Thursday, December 25, 2008

2009 marks anniversaries for Jessamyn West

Christmas is an appropriate time to put off reporting on the increasingly acrimonious nature of local politics and take note of two upcoming anniversaries involving Yorba Linda’s best-known literary figure, Jessamyn West.

First, 2009 marks the 100th anniversary of West’s age 7 arrival in California from her native Indiana and her father’s purchase of land north of Yorba Linda Boulevard near Club Terrace Drive to plant a lemon grove.

Second, next year is the 25th anniversary of West’s death, after a 40-year writing career that included novels, short stories, screenplays, essays, memoirs, poetry and an operetta.

Her most famous work, of course, was her first, the short story collection “The Friendly Persuasion,” about the Quaker Birdwell family in Indiana, published in 1945. She also wrote the 1956 Academy Award-nominated film version starring Gary Cooper as Jess.

West began writing the stories during a 14-year recovery from tuberculosis contracted in 1931. By then she had graduated from grammar school in Yorba Linda, high school and junior college in Fullerton, Whittier College and studied at Oxford University in England.
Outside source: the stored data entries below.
Relaxed structures: Zn0.5Cd0.5Se/Zn0.375Cd0.4375Mg0.1875Se on InP(001)

Each layer is strained to the substrate's lattice, and an alloy is one quasirandom cell.

Bulk Zn0.375Cd0.4375Mg0.1875Se, strained in its (001) plane (7 Cd, 3 Mg, 16 Se and 6 Zn atoms), relaxed in r2SCAN+rVV10:
32
Lattice="8.3226 0 0 0 8.3226 0 0 0 11.8553" pbc="T T T"
Cd 4.187 0.021 0.691
Zn 8.289 0.019 0.689
Zn 4.194 4.138 0.674
Zn 8.291 4.141 0.679
Se 2.08 4.108 1.988
Se 6.242 4.099 2.047
Se 1.958 0.055 2.126
Se 6.361 0.059 2.182
Mg 2.033 2.131 3.642
Cd 2.029 6.195 3.614
Cd 6.283 6.195 3.629
Mg 6.289 2.129 3.664
Se 4.166 2.082 5.06
Se 8.314 2.206 5.21
Se 4.158 6.239 5.166
Se 8.314 6.125 5.301
Cd 4.215 0.031 6.72
Cd 8.282 0.026 6.719
Cd 4.216 4.127 6.732
Zn 8.29 4.138 6.731
Se 1.973 4.104 8.118
Se 2.088 0.062 8.252
Se 6.367 4.154 8.283
Se 6.248 8.321 8.408
Mg 2.031 2.129 9.707
Zn 6.277 2.112 9.704
Cd 2.041 6.201 9.696
Zn 6.282 6.203 9.707
Se 4.217 2.196 11.04
Se 4.268 6.128 11.108
Se 8.253 2.078 11.168
Se 8.218 6.242 11.228

A superlattice of the two layers (22 Cd, 5 Mg, 48 Se and 21 Zn atoms), relaxed in r2SCAN:
96
Lattice="8.3226 0 0 0 8.3226 0 0 0 35.3753" pbc="T T T"
Zn 0.029 0.039 0.77
Cd 4.119 0.047 0.785
Cd 0.035 4.119 0.814
Cd 4.12 4.115 0.786
Se 6.356 0.118 2.196
Se 1.955 0.01 2.307
Se 6.231 4.06 2.349
Se 2.086 4.161 2.456
Zn 2.044 2.045 3.722
Zn 6.281 2.044 3.713
Zn 2.045 6.287 3.72
Cd 6.286 6.299 3.737
Se 4.162 1.96 4.999
Se 0.002 2.08 5.12
Se 4.042 6.354 5.126
Se 0.127 6.243 5.245
Zn 0.035 0.038 6.519
Zn 4.122 0.038 6.515
Zn 0.034 4.123 6.53
Cd 4.116 4.115 6.534
Se 6.241 0.006 7.788
Se 2.079 0.124 7.914
Se 6.357 4.164 7.93
Se 1.953 4.052 8.057
Zn 2.046 2.039 9.453
Cd 6.293 2.032 9.478
Cd 2.038 6.299 9.456
Cd 6.292 6.301 9.469
Se 4.044 2.072 10.862
Se 0.132 1.929 11
Se 4.161 6.247 11.003
Se 0.007 6.38 11.14
Cd 0.044 4.111 12.478
Cd 4.096 4.111 12.532
Zn 0.044 0.038 12.585
Cd 4.107 0.046 12.554
Se 6.34 0.13 13.978
Se 6.252 4.038 14.031
Se 1.978 0.003 14.125
Se 2.047 4.166 14.18
Cd 6.281 6.256 15.449
Zn 2.046 2.076 15.491
Zn 6.278 2.074 15.475
Zn 2.043 6.254 15.502
Se 4.163 2.148 16.768
Se -0.001 2.068 16.883
Se 4.062 6.167 16.881
Se 0.098 6.256 16.997
Zn 4.131 4.126 18.233
Zn 0.028 0.033 18.301
Cd 4.139 0.033 18.346
Zn 0.023 4.13 18.26
Se 2.082 4.072 19.635
Se 6.233 4.101 19.56
Se 6.374 0.053 19.741
Se 1.949 0.07 19.812
Mg 6.277 2.136 21.207
Cd 2.026 6.175 21.23
Cd 6.281 6.177 21.185
Mg 2.035 2.131 21.303
Se 4.191 2.085 22.658
Se 8.278 2.21 22.796
Se 4.175 6.236 22.752
Se 8.293 6.122 22.889
Cd 4.222 0.026 24.31
Cd 8.275 0.029 24.304
Cd 4.223 4.133 24.327
Zn 8.285 4.138 24.319
Se 1.972 4.096 25.702
Se 2.087 0.058 25.838
Se 6.37 4.157 25.874
Se 6.248 0 26.007
Mg 2.042 2.124 27.291
Zn 6.281 2.119 27.294
Cd 2.037 6.193 27.285
Zn 6.282 6.2 27.296
Se 4.222 2.22 28.629
Se 4.27 6.105 28.696
Se 8.26 2.091 28.754
Se 8.212 6.233 28.82
Cd 4.202 0.019 30.086
Zn 8.281 0.022 30.115
Zn 8.285 4.141 30.147
Zn 4.207 4.138 30.158
Se 1.974 0.048 31.501
Se 2.073 4.115 31.456
Se 6.349 0.063 31.603
Se 6.258 4.098 31.557
Mg 2.04 2.084 33.032
Cd 2.028 6.234 33.042
Mg 6.29 2.084 33.14
Cd 6.288 6.233 33.107
Se 4.13 2.086 34.482
Se 0.045 1.987 34.63
Se 4.138 6.238 34.618
Se 0.019 6.335 34.759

In a 1979 letter to this newspaper, West noted, “The first writing for which I was paid was done for the Yorba Linda Star.” She sold ads and wrote “Social Notes” in 1922-3 before marrying Harry McPherson at the Friends Church and moving to Hemet, where she taught school and helped her husband tend an apricot orchard.

While in Yorba Linda, West participated in Camp Fire Girls, frequently visited a new “broom-closet” library room and played with her cousin Richard Nixon near the water canal adjacent to his birthplace (both mothers were Milhouses).

Her youth and adolescence in Yorba Linda provided some of the background for stories in 1953’s “Cress Delahanty,” about the title character’s experiences from 12 to 16. The 1961 novel “South of the Angels” was set in a Yorba Linda-like area in the 1920s.

Eventually, West settled in Napa, where her husband was a school superintendent. Her parents—father Eldo headed the Yorba Linda Water Company—lived in several Yorba Linda residences (some still standing, some not) and later moved to Whittier.

A few months before West’s death, she was scheduled to attend a Yorba Linda Heritage Museum program and the 70th anniversary of the Yorba Linda Public Library, but illness prevented her from visiting the facility she loved.

West’s long association with the local library ran from the inaugural 1913 year, when the inventory totaled 50 donated books and a checkout card cost $1, to nearly 1985, when the city took over the special district founded in 1914.